_ABOUT THIS TASK:_ Going by the text excerpt on Kagi, which command do new members use to request access? Please answer with the command only.

_TEXT EXCERPT:_
- - - -

Encrypted secrets are shared through Git commits and pulls. New members use `kagi member request` to request access, and existing members use `kagi member approve` to grant it.
### With Server (Remote Sync)
**1. Server initialization**

**2. Team collaboration**

- `.kagi/` stays local and out of Git.
- Project tokens contain the remote URL, project ID, and server fingerprint.
**Choose:**
- **Without Server**: commit `.kagi/` to Git (default, simple).
- **With Server**: keep `.kagi/` local, use remote sync (team control).
---
## Remote Server Sync
Git-backed `.kagi/` sharing is the default workflow. If a team does not want to
commit `.kagi/`, run a self-hosted Kagi server instead.
Status: **production-ready for self-hosted team use** — requires HTTPS, proper
backups, and monitoring. See `docs/remote-sync-server.md` for the full
protocol, deployment guide, and Docker/systemd examples.
The Kagi server is explicitly **single-tenant**. Each server instance serves one
team or organization. Do not run a single server instance for unrelated tenants
without additional isolation.

- - - -

_SUPPLIED INFORMATION:_

Lattice="10.9521 -7.7443 0 7.3014 10.3257 0 0 0 25.2" pbc="T T F"
W 7.301 -5.163 2
W 10.039 -5.163 2
W 3.651 -2.581 2
W 6.389 -2.581 2
W 9.127 -2.581 2
W 11.865 -2.581 2
W 0 0 2
W 2.738 0 2
W 5.476 0 2
W 8.214 0 2
W 10.952 0 2
W 13.69 0 2
W 1.825 2.581 2
W 4.563 2.581 2
W 7.301 2.581 2
W 10.039 2.581 2
W 12.778 2.581 2
W 15.516 2.581 2
W 3.651 5.163 2
W 6.389 5.163 2
W 9.127 5.163 2
W 11.865 5.163 2
W 5.476 7.744 2
W 8.214 7.744 2
W 9.127 -6.454 4.236
W 5.476 -3.872 4.236
W 8.214 -3.872 4.236
W 10.952 -3.872 4.236
W 1.825 -1.291 4.236
W 4.563 -1.291 4.236
W 7.301 -1.291 4.236
W 10.039 -1.291 4.236
W 12.778 -1.291 4.236
W 0.913 1.291 4.236
W 3.651 1.291 4.236
W 6.389 1.291 4.236
W 9.127 1.291 4.236
W 11.865 1.291 4.236
W 14.603 1.291 4.236
W 2.738 3.872 4.236
W 5.476 3.872 4.236
W 8.214 3.872 4.236
W 10.952 3.872 4.236
W 13.69 3.872 4.236
W 4.563 6.454 4.236
W 7.301 6.454 4.236
W 10.039 6.454 4.236
W 6.389 9.035 4.236
W 10.949 -7.742 6.479
W 7.305 -5.161 6.471
W 10.038 -5.162 6.483
W 12.774 -5.16 6.48
W 3.651 -2.583 6.477
W 6.388 -2.578 6.473
W 9.129 -2.583 6.481
W 11.863 -2.582 6.48
W 2.739 0.006 6.478
W 5.476 0.005 6.475
W 8.219 0.003 6.47
W 10.954 -0.001 6.481
W 13.694 -0.003 6.48
W 4.562 2.583 6.482
W 7.296 2.579 6.471
W 10.039 2.577 6.475
W 12.776 2.575 6.478
W 15.519 2.579 6.479
W 3.652 5.164 6.48
W 6.386 5.164 6.481
W 9.127 5.16 6.473
W 11.864 5.165 6.476
W 5.477 7.744 6.483
W 8.21 7.743 6.471
W 11.857 -6.445 8.65
W 10.951 -3.871 8.644
W 13.688 -3.872 8.644
W 1.816 -1.263 8.631
W 7.333 -1.26 8.633
W 12.779 -1.291 8.644
W 6.387 1.296 8.647
W 9.128 1.285 8.647
W 14.611 1.282 8.65
W 8.183 3.841 8.633
W 13.7 3.844 8.63
W 16.423 3.873 8.648
W 4.564 6.452 8.645
W 6.394 9.034 8.648
W 8.208 -3.869 8.669
W 4.592 -1.255 8.688
W 10.05 -1.291 8.653
W 3.637 1.299 8.651
W 11.879 1.282 8.651
W 10.924 3.836 8.687
W 5.465 3.873 8.653
W 7.306 6.451 8.669
W 10.04 6.456 8.67
W 12.777 6.451 8.671
Mg 6.281 -2.506 10.997
Mg 3.186 -2.219 10.999
Mg 12.334 4.8 10.999
Mg 9.24 5.085 10.996
Mg 11.408 6.453 13.184

A slab (Mg5W96), relaxed in r2SCAN+rVV10 with the first 48 atoms held:
101
Lattice="10.9521 -7.7443 0 7.3014 10.3257 0 0 0 25.2" pbc="T T F"
W 7.301 -5.163 2
W 10.039 -5.163 2
W 3.651 -2.581 2
W 6.389 -2.581 2
W 9.127 -2.581 2
W 11.865 -2.581 2
W 0 0 2
W 2.738 0 2
W 5.476 0 2
W 8.214 0 2
W 10.952 0 2
W 13.69 0 2
W 1.825 2.581 2
W 4.563 2.581 2
W 7.301 2.581 2
W 10.039 2.581 2
W 12.778 2.581 2
W 15.516 2.581 2
W 3.651 5.163 2
W 6.389 5.163 2
W 9.127 5.163 2
W 11.865 5.163 2
W 5.476 7.744 2
W 8.214 7.744 2
W 9.127 -6.454 4.236
W 5.476 -3.872 4.236
W 8.214 -3.872 4.236
W 10.952 -3.872 4.236
W 1.825 -1.291 4.236
W 4.563 -1.291 4.236
W 7.301 -1.291 4.236
W 10.039 -1.291 4.236
W 12.778 -1.291 4.236
W 0.913 1.291 4.236
W 3.651 1.291 4.236
W 6.389 1.291 4.236
W 9.127 1.291 4.236
W 11.865 1.291 4.236
W 14.603 1.291 4.236
W 2.738 3.872 4.236
W 5.476 3.872 4.236
W 8.214 3.872 4.236
W 10.952 3.872 4.236
W 13.69 3.872 4.236
W 4.563 6.454 4.236
W 7.301 6.454 4.236
W 10.039 6.454 4.236
W 6.389 9.035 4.236
W 10.039 -5.168 6.475
W 3.652 -2.58 6.481
W 6.386 -2.58 6.481
W 9.127 -2.585 6.471
W 11.865 -2.58 6.476
W 0.003 -0.002 6.481
W 2.742 -0.003 6.481
W 5.478 -0.001 6.484
W 8.211 -0.002 6.472
W 10.952 -0.002 6.476
W 13.69 0.003 6.471
W 1.824 2.576 6.479
W 4.566 2.58 6.481
W 7.299 2.583 6.481
W 10.041 2.587 6.479
W 12.778 2.586 6.475
W 15.521 2.584 6.47
W 3.654 5.164 6.472
W 6.387 5.164 6.484
W 9.123 5.165 6.481
W 11.862 5.165 6.481
W 14.597 5.16 6.47
W 5.479 7.743 6.482
W 8.213 7.743 6.481
W 8.182 -3.904 8.633
W 1.828 -1.292 8.645
W 4.565 -1.291 8.645
W 6.394 1.288 8.648
W 9.12 1.315 8.636
W 14.635 1.323 8.633
W 2.745 3.848 8.636
W 5.471 3.874 8.648
W 8.208 3.879 8.65
W 13.688 3.879 8.647
W 16.431 3.865 8.647
W 7.301 6.454 8.645
W 10.037 6.455 8.645
W 10.922 -3.912 8.682
W 7.308 -1.296 8.67
W 10.04 -1.289 8.671
W 12.777 -1.292 8.671
W 15.509 -1.285 8.67
W 0.926 1.281 8.653
W 3.657 1.284 8.65
W 11.895 1.331 8.682
W 10.939 3.882 8.652
W 12.768 6.456 8.654
W 6.399 9.033 8.654
Mg 12.291 -2.919 10.99
Mg 9.202 -2.646 10.99
Mg 13.614 0.067 10.991
Mg 10.525 0.337 10.991
Mg 11.411 -1.289 13.222

A slab (Mg5W96), relaxed in RPBE with the first 48 atoms held:
101
Lattice="11.0765 -7.8323 0 7.3843 10.443 0 0 0 25.4863" pbc="T T F"
W 7.384 -5.222 2.023
W 10.153 -5.222 2.023
W 3.692 -2.61 2.023
W 6.462 -2.61 2.023
W 9.231 -2.61 2.023
W 12 -2.61 2.023
W 0 0 2.023
W 2.769 0 2.023
W 5.538 0 2.023
W 8.307 0 2.023
W 11.076 0 2.023
W 13.846 0 2.023
W 1.846 2.61 2.023
W 4.615 2.61 2.023
W 7.384 2.61 2.023
W 10.153 2.61 2.023
W 12.923 2.61 2.023
W 15.692 2.61 2.023
W 3.693 5.222 2.023
W 6.462 5.222 2.023
W 9.231 5.222 2.023
W 12 5.222 2.023
W 5.538 7.832 2.023
W 8.307 7.832 2.023
W 9.231 -6.527 4.284
W 5.538 -3.916 4.284
W 8.307 -3.916 4.284
W 11.076 -3.916 4.284
W 1.846 -1.306 4.284
W 4.615 -1.306 4.284
W 7.384 -1.306 4.284
W 10.153 -1.306 4.284
W 12.923 -1.306 4.284
W 0.923 1.306 4.284
W 3.692 1.306 4.284
W 6.462 1.306 4.284
W 9.231 1.306 4.284
W 12 1.306 4.284
W 14.769 1.306 4.284
W 2.769 3.916 4.284
W 5.538 3.916 4.284
W 8.307 3.916 4.284
W 11.076 3.916 4.284
W 13.846 3.916 4.284
W 4.615 6.527 4.284
W 7.384 6.527 4.284
W 10.153 6.527 4.284
W 6.462 9.138 4.284
W 10.152 -5.217 6.543
W 11.995 -2.611 6.544
W 13.844 0 6.545
W 16.611 0.003 6.548
W 1.848 2.609 6.524
W 12.918 2.614 6.545
W 15.691 2.612 6.545
W 3.692 5.223 6.542
W 7.383 10.442 6.542
W 7.388 -5.22 6.559
W 6.459 -2.612 6.554
W 9.227 -2.608 6.552
W 2.776 -0.004 6.551
W 5.54 -0.001 6.551
W 8.308 0.003 6.554
W 11.076 -0.004 6.559
W 4.621 2.606 6.551
W 7.386 2.613 6.556
W 10.156 2.611 6.557
W 6.464 5.221 6.554
W 9.23 5.222 6.557
W 12 5.219 6.557
W 8.308 7.83 6.554
W 11.075 7.83 6.556
W 5.539 -3.912 8.739
W 8.297 -3.904 8.743
W 11.067 -3.91 8.731
W 4.619 -1.307 8.738
W 7.38 -1.302 8.738
W 10.138 -1.3 8.743
W 0.961 1.345 8.714
W 3.713 1.291 8.748
W 6.464 1.302 8.738
W 9.227 1.303 8.739
W 14.762 1.31 8.75
W 2.745 3.867 8.714
W 8.3 3.916 8.738
W 11.086 3.909 8.739
W 10.151 6.534 8.737
W 9.272 -6.484 8.777
W 12.896 -1.358 8.777
W 1.855 -1.299 8.762
W 15.682 -1.317 8.771
W 11.985 1.292 8.753
W 17.545 1.319 8.771
W 5.535 3.906 8.762
W 13.854 3.934 8.753
W 7.394 6.52 8.751
Mg 0.109 0.019 11.059
Mg 13.61 0.165 11.106
Mg 15.459 2.778 11.106
Mg 3.71 5.114 11.059
Mg 5.64 7.76 11.149

A slab (Mg5W96), relaxed in PBEsol with the first 48 atoms held:
101
Lattice="10.9275 -7.7269 0 7.285 10.3025 0 0 0 25.1433" pbc="T T F"
W 7.285 -5.151 1.995
W 10.017 -5.151 1.995
W 3.643 -2.575 1.995
W 6.375 -2.575 1.995
W 9.106 -2.575 1.995
W 11.838 -2.575 1.995
W 0 0 1.995
W 2.732 0 1.995
W 5.464 0 1.995
W 8.195 0 1.995
W 10.927 0 1.995
W 13.659 0 1.995
W 1.821 2.575 1.995
W 4.553 2.575 1.995
W 7.285 2.575 1.995
W 10.017 2.575 1.995
W 12.749 2.575 1.995
W 15.481 2.575 1.995
W 3.643 5.151 1.995
W 6.375 5.151 1.995
W 9.106 5.151 1.995
W 11.838 5.151 1.995
W 5.464 7.727 1.995
W 8.195 7.727 1.995
W 9.106 -6.439 4.227
W 5.464 -3.863 4.227
W 8.195 -3.863 4.227
W 10.927 -3.863 4.227
W 1.821 -1.288 4.227
W 4.553 -1.288 4.227
W 7.285 -1.288 4.227
W 10.017 -1.288 4.227
W 12.749 -1.288 4.227
W 0.911 1.288 4.227
W 3.643 1.288 4.227
W 6.375 1.288 4.227
W 9.106 1.288 4.227
W 11.838 1.288 4.227
W 14.57 1.288 4.227
W 2.732 3.863 4.227
W 5.464 3.863 4.227
W 8.195 3.863 4.227
W 10.927 3.863 4.227
W 13.659 3.863 4.227
W 4.553 6.439 4.227
W 7.285 6.44 4.227
W 10.017 6.44 4.227
W 6.375 9.015 4.227
W 1.823 2.574 6.431
W 7.287 -5.149 6.466
W 10.015 -5.146 6.452
W 6.372 -2.577 6.462
W 9.103 -2.573 6.461
W 11.832 -2.576 6.452
W 2.739 -0.005 6.458
W 5.465 -0.001 6.459
W 8.196 0.003 6.462
W 10.926 -0.003 6.466
W 13.658 0 6.453
W 16.388 0.002 6.458
W 4.56 2.571 6.458
W 7.287 2.577 6.464
W 10.018 2.577 6.465
W 12.744 2.579 6.453
W 15.48 2.577 6.453
W 11.838 5.15 6.464
W 3.643 5.153 6.451
W 6.377 5.151 6.462
W 9.106 5.151 6.465
W 8.197 7.724 6.462
W 10.926 7.725 6.464
W 7.284 10.301 6.451
W 5.464 -3.86 8.621
W 8.184 -3.852 8.627
W 10.917 -3.856 8.616
W 1.83 -1.283 8.642
W 4.557 -1.289 8.62
W 7.282 -1.286 8.619
W 10.003 -1.281 8.627
W 0.951 1.328 8.591
W 3.664 1.272 8.63
W 6.377 1.285 8.62
W 9.103 1.286 8.621
W 11.823 1.276 8.631
W 14.564 1.292 8.629
W 2.708 3.813 8.591
W 5.462 3.854 8.642
W 8.19 3.864 8.621
W 10.935 3.858 8.623
W 13.665 3.881 8.631
W 7.294 6.433 8.632
W 10.015 6.444 8.621
W 9.147 -6.396 8.653
W 12.722 -1.34 8.653
W 15.469 -1.3 8.651
W 17.31 1.303 8.651
Mg 0.122 0.025 10.894
Mg 13.421 0.158 10.937
Mg 15.253 2.748 10.937
Mg 3.659 5.029 10.894
Mg 5.569 7.653 10.978

A slab (Mg5W96), relaxed in RPBE with the first 48 atoms held:
101
Lattice="11.0765 -7.8323 0 7.3843 10.443 0 0 0 25.4863" pbc="T T F"
W 7.384 -5.222 2.023
W 10.153 -5.222 2.023
W 3.692 -2.61 2.023
W 6.462 -2.61 2.023
W 9.231 -2.61 2.023
W 12 -2.61 2.023
W 0 0 2.023
W 2.769 0 2.023
W 5.538 0 2.023
W 8.307 0 2.023
W 11.076 0 2.023
W 13.846 0 2.023
W 1.846 2.61 2.023
W 4.615 2.61 2.023
W 7.384 2.61 2.023
W 10.153 2.61 2.023
W 12.923 2.61 2.023
W 15.692 2.61 2.023
W 3.693 5.222 2.023
W 6.462 5.222 2.023
W 9.231 5.222 2.023
W 12 5.222 2.023
W 5.538 7.832 2.023
W 8.307 7.832 2.023
W 9.231 -6.527 4.284
W 5.538 -3.916 4.284
W 8.307 -3.916 4.284
W 11.076 -3.916 4.284
W 1.846 -1.306 4.284
W 4.615 -1.306 4.284
W 7.384 -1.306 4.284
W 10.153 -1.306 4.284
W 12.923 -1.306 4.284
W 0.923 1.306 4.284
W 3.692 1.306 4.284
W 6.462 1.306 4.284
W 9.231 1.306 4.284
W 12 1.306 4.284
W 14.769 1.306 4.284
W 2.769 3.916 4.284
W 5.538 3.916 4.284
W 8.307 3.916 4.284
W 11.076 3.916 4.284
W 13.846 3.916 4.284
W 4.615 6.527 4.284
W 7.384 6.527 4.284
W 10.153 6.527 4.284
W 6.462 9.138 4.284
W 7.388 -5.218 6.543
W 3.693 -2.612 6.548
W 6.46 -2.606 6.546
W 5.539 0.004 6.548
W 8.313 0.003 6.543
W 7.379 2.607 6.543
W 10.152 2.607 6.548
W 9.231 5.217 6.547
W 11.998 5.223 6.548
W 8.304 7.829 6.544
W 11.074 -7.831 6.553
W 10.151 -5.221 6.556
W 12.918 -5.219 6.553
W 9.232 -2.611 6.555
W 11.998 -2.612 6.553
W 2.772 0.006 6.55
W 11.078 -0.001 6.554
W 13.85 -0.002 6.553
W 4.614 2.612 6.554
W 12.92 2.605 6.551
W 15.694 2.609 6.553
W 3.694 5.223 6.553
W 6.459 5.222 6.555
W 5.541 7.832 6.556
W 11.994 -6.517 8.741
W 11.077 -3.913 8.736
W 13.841 -3.913 8.737
W 1.838 -1.273 8.723
W 7.411 -1.278 8.732
W 10.163 -1.307 8.742
W 12.927 -1.308 8.736
W 3.679 1.316 8.741
W 6.461 1.309 8.738
W 9.23 1.302 8.738
W 12.012 1.295 8.741
W 14.774 1.296 8.741
W 5.529 3.918 8.742
W 8.28 3.888 8.732
W 13.854 3.884 8.723
W 16.608 3.919 8.738
W 4.614 6.524 8.737
W 6.468 9.136 8.738
W 8.301 -3.911 8.76
W 4.64 -1.275 8.785
W 11.052 3.885 8.785
W 7.391 6.521 8.761
W 10.158 6.533 8.761
W 12.919 6.522 8.76
Mg 6.294 -2.538 11.129
Mg 3.146 -2.196 11.144
Mg 12.536 4.815 11.142
Mg 9.386 5.157 11.131
Mg 11.529 6.525 13.323

A slab (Mg5W96), relaxed in PBEsol with the first 48 atoms held:
101
Lattice="10.9275 -7.7269 0 7.285 10.3025 0 0 0 25.1433" pbc="T T F"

- - - -

_TASK OUTPUT:_ `kagi member request`